Every now and then in life you find something that makes so much sense you pause to note "why didn't I think of that?" America, and much of the Western world loves Bacon, but as we all know Bacon is a recipe for cholesterol and taken too often is a heart attack waiting to happen. Perhaps theists believe there is a biblical answer to the fact that god decided to make something that tastes so good so particularly bad for you, for the rest of us, it remains one of life's ultimate ironies. The problem though is clear, we love the taste of bacon, but we must consume it in moderation, or for some not at all. Introducing Bacon Salt, the no cholesterol, kosher (I kid you not), no fat, tasty alternative to eating bacon.
The story behind Bacon Salt is worth repeating, if only because it is one of those stories that are both unlikely and inspiring. It also proves to some extent that the lessons learned in the tech startup world can indeed be applied outside of the echochamber many of us reside in.
Bacon Salt was the invention of Dave Lefkow and Justin Esch, two former employees of Seattle startup Jobster.

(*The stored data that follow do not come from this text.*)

Relaxed structures from a DFT study of the Si adatom on Si-terminated MnP-type PdSi(100)

They can include metastable forms and reference structures, such as a clean host or a free molecule. Learned potentials proposed many of the starting structures, and made any amorphous part.

A slab (Pd48Si43), relaxed in r2SCAN with the first 42 atoms held:
91
Lattice="10.3501 -6.1305 0 10.3501 6.1305 0 0 0 24" pbc="T T F"
Pd 7.763 -4.237 6.533
Pd 11.213 -4.237 6.533
Pd 6.038 -1.894 6.5
Pd 9.488 -1.894 6.5
Pd 12.938 -1.894 6.5
Pd 16.388 -1.894 6.5
Pd 4.313 1.894 6.533
Pd 7.763 1.894 6.533
Pd 11.213 1.894 6.533
Pd 14.663 1.894 6.533
Pd 9.488 4.237 6.5
Pd 12.938 4.237 6.5
Si 0.862 -0.443 7.499
Si 4.313 -0.443 7.499
Si 7.763 -0.443 7.499
Si 11.213 -0.443 7.499
Si 14.663 -0.443 7.499
Si 18.113 -0.443 7.499
Si 6.038 -3.508 8.326
Si 9.488 -3.508 8.326
Si 12.938 -3.508 8.326
Si 6.038 2.622 8.326
Si 9.488 2.622 8.326
Si 12.938 2.622 8.326
Pd 11.213 -4.959 9.325
Pd 2.587 -1.171 9.292
Pd 6.038 -1.171 9.292
Pd 9.488 -1.171 9.292
Pd 12.938 -1.171 9.292
Pd 16.388 -1.171 9.292
Pd 4.313 1.171 9.325
Pd 7.763 1.171 9.325
Pd 11.213 1.171 9.325
Pd 14.663 1.171 9.325
Pd 18.113 1.171 9.325
Pd 9.488 4.959 9.292
Si 7.763 -2.622 10.29
Si 11.213 -2.622 10.29
Si 14.663 -2.622 10.29
Si 7.763 3.508 10.29
Si 11.213 3.508 10.29
Si 14.663 3.508 10.29
Si 2.596 0.447 11.151
Si 6.047 0.415 11.165
Si 9.478 0.427 11.158
Si 12.928 0.412 11.165
Si 16.399 0.41 11.154
Si 19.829 0.414 11.169
Pd 9.447 -1.901 12.021
Pd 12.945 4.243 12.013
Pd 7.749 -4.258 12.092
Pd 11.212 -4.217 12.088
Pd 6.046 -1.929 12.108
Pd 12.937 -1.916 12.062
Pd 16.43 -1.905 12.095
Pd 4.335 1.895 12.088
Pd 7.759 1.861 12.098
Pd 11.196 1.879 12.093
Pd 14.671 1.872 12.084
Pd 9.485 4.212 12.105
Si 14.69 -0.455 13.119
Si 0.853 -0.393 13.108
Si 4.344 -0.422 13.119
Si 7.725 -0.47 13.221
Si 11.17 -0.487 13.169
Si 18.162 -0.447 13.198
Si 9.506 -3.441 13.877
Si 12.932 2.697 13.881
Si 6.052 -3.585 14.006
Si 12.841 -3.458 14.012
Si 6.03 2.583 13.991
Si 9.582 2.583 14.024
Pd 9.447 -1.165 14.809
Pd 2.58 -1.058 14.752
Pd 13.017 -1.127 14.768
Pd 11.144 -4.858 14.876
Pd 5.928 -1.269 14.924
Pd 16.392 -1.148 14.872
Pd 11.339 1.208 14.875
Pd 14.582 1.249 14.859
Pd 18.212 1.248 14.903
Pd 4.23 1.288 14.853
Pd 7.797 1.286 14.887
Pd 9.596 4.877 14.917
Si 14.668 -2.599 15.703
Si 7.767 3.549 15.729
Si 7.731 -2.526 15.841
Si 11.435 3.532 15.883
Si 14.418 3.538 15.857
Si 9.662 -3.67 16.375
Si 12.944 1.734 16.686

A slab (Pd48Si43), relaxed in r2SCAN with the first 42 atoms held:
91
Lattice="10.3501 -6.1305 0 10.3501 6.1305 0 0 0 24" pbc="T T F"
Pd 7.763 -4.237 6.533
Pd 11.213 -4.237 6.533
Pd 6.038 -1.894 6.5
Pd 9.488 -1.894 6.5
Pd 12.938 -1.894 6.5
Pd 16.388 -1.894 6.5
Pd 4.313 1.894 6.533
Pd 7.763 1.894 6.533
Pd 11.213 1.894 6.533
Pd 14.663 1.894 6.533
Pd 9.488 4.237 6.5
Pd 12.938 4.237 6.5
Si 0.862 -0.443 7.499
Si 4.313 -0.443 7.499
Si 7.763 -0.443 7.499
Si 11.213 -0.443 7.499
Si 14.663 -0.443 7.499
Si 18.113 -0.443 7.499
Si 6.038 -3.508 8.326
Si 9.488 -3.508 8.326
Si 12.938 -3.508 8.326
Si 6.038 2.622 8.326
Si 9.488 2.622 8.326
Si 12.938 2.622 8.326
Pd 11.213 -4.959 9.325
Pd 2.587 -1.171 9.292
Pd 6.038 -1.171 9.292
Pd 9.488 -1.171 9.292
Pd 12.938 -1.171 9.292
Pd 16.388 -1.171 9.292
Pd 4.313 1.171 9.325
Pd 7.763 1.171 9.325
Pd 11.213 1.171 9.325
Pd 14.663 1.171 9.325
Pd 18.113 1.171 9.325
Pd 9.488 4.959 9.292
Si 7.763 -2.622 10.29
Si 11.213 -2.622 10.29
Si 14.663 -2.622 10.29
Si 7.763 3.508 10.29
Si 11.213 3.508 10.29
Si 14.663 3.508 10.29
Si 2.582 0.438 11.15
Si 6.039 0.399 11.17
Si 9.474 0.419 11.156
Si 12.932 0.444 11.157
Si 16.406 0.417 11.163
Si 19.821 0.408 11.166
Pd 12.944 -1.885 12.012
Pd 12.927 4.233 12.013
Pd 7.768 -4.267 12.104
Pd 11.183 -4.255 12.094
Pd 6.089 -1.921 12.066
Pd 9.48 -1.916 12.107
Pd 16.394 -1.919 12.101
Pd 7.739 1.85 12.099
Pd 4.335 1.878 12.088
Pd 11.178 1.915 12.077
Pd 14.685 1.91 12.084
Pd 9.432 4.219 12.114
Si 0.852 -0.477 13.143
Si 4.303 -0.489 13.138
Si 11.207 -0.379 13.099
Si 14.689 -0.401 13.128
Si 7.829 -0.485 13.243
Si 18.057 -0.451 13.221
Si 12.953 -3.442 13.878
Si 12.985 2.705 13.862
Si 9.551 -3.572 14.025
Si 5.978 -3.493 13.979
Si 5.965 2.567 14.003
Si 9.534 2.566 13.993
Pd 2.573 -1.181 14.831
Pd 6.064 -1.143 14.771
Pd 12.921 -1.106 14.756
Pd 11.34 -4.915 14.866
Pd 16.28 -1.252 14.926
Pd 9.694 -1.245 14.905
Pd 4.206 1.197 14.866
Pd 7.761 1.273 14.889
Pd 11.341 1.296 14.886
Pd 14.613 1.274 14.871
Pd 18.064 1.304 14.888
Pd 9.462 4.955 14.893
Si 7.804 -2.517 15.65
Si 7.728 3.521 15.74
Si 11.464 -2.636 15.91
Si 14.442 -2.622 15.877
Si 11.162 3.598 15.867
Si 13.188 2.594 16.337
Si 12.96 -4.458 16.702

A slab (Pd48Si43), relaxed in r2SCAN with the first 42 atoms held:
91
Lattice="10.3501 -6.1305 0 10.3501 6.1305 0 0 0 24" pbc="T T F"
Pd 7.763 -4.237 6.533
Pd 11.213 -4.237 6.533
Pd 6.038 -1.894 6.5
Pd 9.488 -1.894 6.5
Pd 12.938 -1.894 6.5
Pd 16.388 -1.894 6.5
Pd 4.313 1.894 6.533
Pd 7.763 1.894 6.533
Pd 11.213 1.894 6.533
Pd 14.663 1.894 6.533
Pd 9.488 4.237 6.5
Pd 12.938 4.237 6.5
Si 0.862 -0.443 7.499
Si 4.313 -0.443 7.499
Si 7.763 -0.443 7.499
Si 11.213 -0.443 7.499
Si 14.663 -0.443 7.499
Si 18.113 -0.443 7.499
Si 6.038 -3.508 8.326
Si 9.488 -3.508 8.326
Si 12.938 -3.508 8.326
Si 6.038 2.622 8.326
Si 9.488 2.622 8.326
Si 12.938 2.622 8.326
Pd 11.213 -4.959 9.325
Pd 2.587 -1.171 9.292
Pd 6.038 -1.171 9.292
Pd 9.488 -1.171 9.292
Pd 12.938 -1.171 9.292
Pd 16.388 -1.171 9.292
Pd 4.313 1.171 9.325
Pd 7.763 1.171 9.325
Pd 11.213 1.171 9.325
Pd 14.663 1.171 9.325
Pd 18.113 1.171 9.325
Pd 9.488 4.959 9.292
Si 7.763 -2.622 10.29
Si 11.213 -2.622 10.29
Si 14.663 -2.622 10.29
Si 7.763 3.508 10.29
Si 11.213 3.508 10.29
Si 14.663 3.508 10.29
Si 2.59 0.443 11.14
Si 6.026 0.401 11.179
Si 9.49 0.419 11.159
Si 12.932 0.423 11.17
Si 16.4 0.407 11.162
Si 19.829 0.415 11.159
Pd 12.954 4.238 12.032
Pd 7.771 -4.263 12.098
Pd 11.2 -4.248 12.106
Pd 6.048 -1.932 12.055
Pd 9.484 -1.912 12.076
Pd 12.918 -1.905 12.063
Pd 16.391 -1.927 12.071
Pd 4.306 1.879 12.088
Pd 7.743 1.87 12.086
Pd 11.2 1.904 12.094
Pd 14.692 1.895 12.084
Pd 9.465 4.217 12.098
Si 0.867 -0.443 13.089
Si 7.773 -0.437 13.139
Si 14.661 -0.423 13.116
Si 4.313 -0.485 13.195
Si 18.087 -0.465 13.167
Si 11.207 -0.414 13.171
Si 12.954 2.648 13.836
Si 5.961 -3.484 14.001
Si 9.465 -3.52 13.993
Si 12.961 -3.487 13.954
Si 5.998 2.588 13.972
Si 9.541 2.611 14.009
Pd 2.496 -1.19 14.81
Pd 6.132 -1.125 14.759
Pd 11.238 -4.89 14.876
Pd 9.476 -1.16 14.863
Pd 12.977 -1.186 14.867
Pd 16.307 -1.177 14.868
Pd 4.281 1.241 14.878
Pd 14.598 1.247 14.867
Pd 7.777 1.297 14.869
Pd 11.306 1.264 14.918
Pd 18.05 1.259 14.857
Pd 9.504 4.979 14.878
Si 7.744 -2.607 15.717
Si 11.219 -2.58 15.738
Si 7.69 3.552 15.728
Si 14.647 -2.658 15.827
Si 11.1 3.462 16.038
Si 13.302 2.706 16.279
Si 1 -0.357 16.626

A slab (Pd48Si43), relaxed in r2SCAN with the first 42 atoms held:
91
Lattice="10.3501 -6.1305 0 10.3501 6.1305 0 0 0 24" pbc="T T F"
Pd 7.763 -4.237 6.533
Pd 11.213 -4.237 6.533
Pd 6.038 -1.894 6.5
Pd 9.488 -1.894 6.5
Pd 12.938 -1.894 6.5
Pd 16.388 -1.894 6.5
Pd 4.313 1.894 6.533
Pd 7.763 1.894 6.533
Pd 11.213 1.894 6.533
Pd 14.663 1.894 6.533
Pd 9.488 4.237 6.5
Pd 12.938 4.237 6.5
Si 0.862 -0.443 7.499
Si 4.313 -0.443 7.499
Si 7.763 -0.443 7.499
Si 11.213 -0.443 7.499
Si 14.663 -0.443 7.499
Si 18.113 -0.443 7.499
Si 6.038 -3.508 8.326
Si 9.488 -3.508 8.326
Si 12.938 -3.508 8.326
Si 6.038 2.622 8.326
Si 9.488 2.622 8.326
Si 12.938 2.622 8.326
Pd 11.213 -4.959 9.325
Pd 2.587 -1.171 9.292
Pd 6.038 -1.171 9.292
Pd 9.488 -1.171 9.292
Pd 12.938 -1.171 9.292
Pd 16.388 -1.171 9.292
Pd 4.313 1.171 9.325
Pd 7.763 1.171 9.325
Pd 11.213 1.171 9.325
Pd 14.663 1.171 9.325
Pd 18.113 1.171 9.325
Pd 9.488 4.959 9.292
Si 7.763 -2.622 10.29
Si 11.213 -2.622 10.29
Si 14.663 -2.622 10.29
Si 7.763 3.508 10.29
Si 11.213 3.508 10.29
Si 14.663 3.508 10.29
Si 2.579 0.448 11.155
Si 6.046 0.408 11.163
Si 9.492 0.411 11.16
Si 12.936 0.426 11.166
Si 16.393 0.408 11.168
Si 19.816 0.416 11.159
Pd 12.941 -1.902 12.047
Pd 12.93 4.237 12.042
Pd 7.754 -4.254 12.098
Pd 11.174 -4.246 12.1
Pd 6.052 -1.921 12.061
Pd 9.474 -1.914 12.082
Pd 16.395 -1.923 12.076
Pd 4.336 1.881 12.097
Pd 7.757 1.865 12.092
Pd 11.195 1.903 12.081
Pd 14.682 1.9 12.089
Pd 9.467 4.216 12.1
Si 0.851 -0.452 13.128
Si 4.302 -0.472 13.137
Si 11.222 -0.411 13.14
Si 7.788 -0.468 13.174
Si 14.679 -0.429 13.155
Si 18.091 -0.446 13.165
Si 12.962 2.658 13.847
Si 12.95 -3.465 13.904
Si 9.487 -3.554 13.996
Si 5.954 -3.494 13.987
Si 6.021 2.571 13.976
Si 9.55 2.567 13.986
Pd 6.085 -1.148 14.764
Pd 11.309 -4.904 14.891
Pd 9.568 -1.193 14.875
Pd 12.941 -1.204 14.884
Pd 16.385 -1.218 14.896
Pd 2.565 -1.128 14.858
Pd 4.217 1.201 14.899
Pd 14.594 1.246 14.88
Pd 7.799 1.254 14.877
Pd 11.335 1.263 14.903
Pd 18.034 1.278 14.873
Pd 9.45 4.933 14.887
Si 7.775 -2.572 15.688
Si 11.258 -2.646 15.794
Si 14.647 -2.647 15.794
Si 7.735 3.479 15.778
Si 11.134 3.56 15.892
Si 13.247 2.701 16.304
Si 2.592 0.56 16.593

The idea for Bacon Salt came over dinner one night. This is how they tell it:
While on a business trip together, we had the chance to sit down for dinner and eventually, the conversation turned to our mutual love of bacon. It was then that Justin told Dave and another coworker named Kara about his idea for Bacon Salt. Kara, who is a vegetarian, loved the idea. Dave, a card-carrying carnivore and Midwesterner, loved it even more. Even the waiter at the fancy restaurant loved it.
Working in a startup gave them a strong understanding of what was required to get a business off the ground, but venture capital for untried food products isn't as easy to find as funding for a Facebook application. Lefkow and Esch needed some seed capital to get the idea rolling, so they turned to the most unlikely source: Amercia's Funniest Home Video Show. A video of Lefkow's daughter took home $5,000 in prize money, and this kick started the company.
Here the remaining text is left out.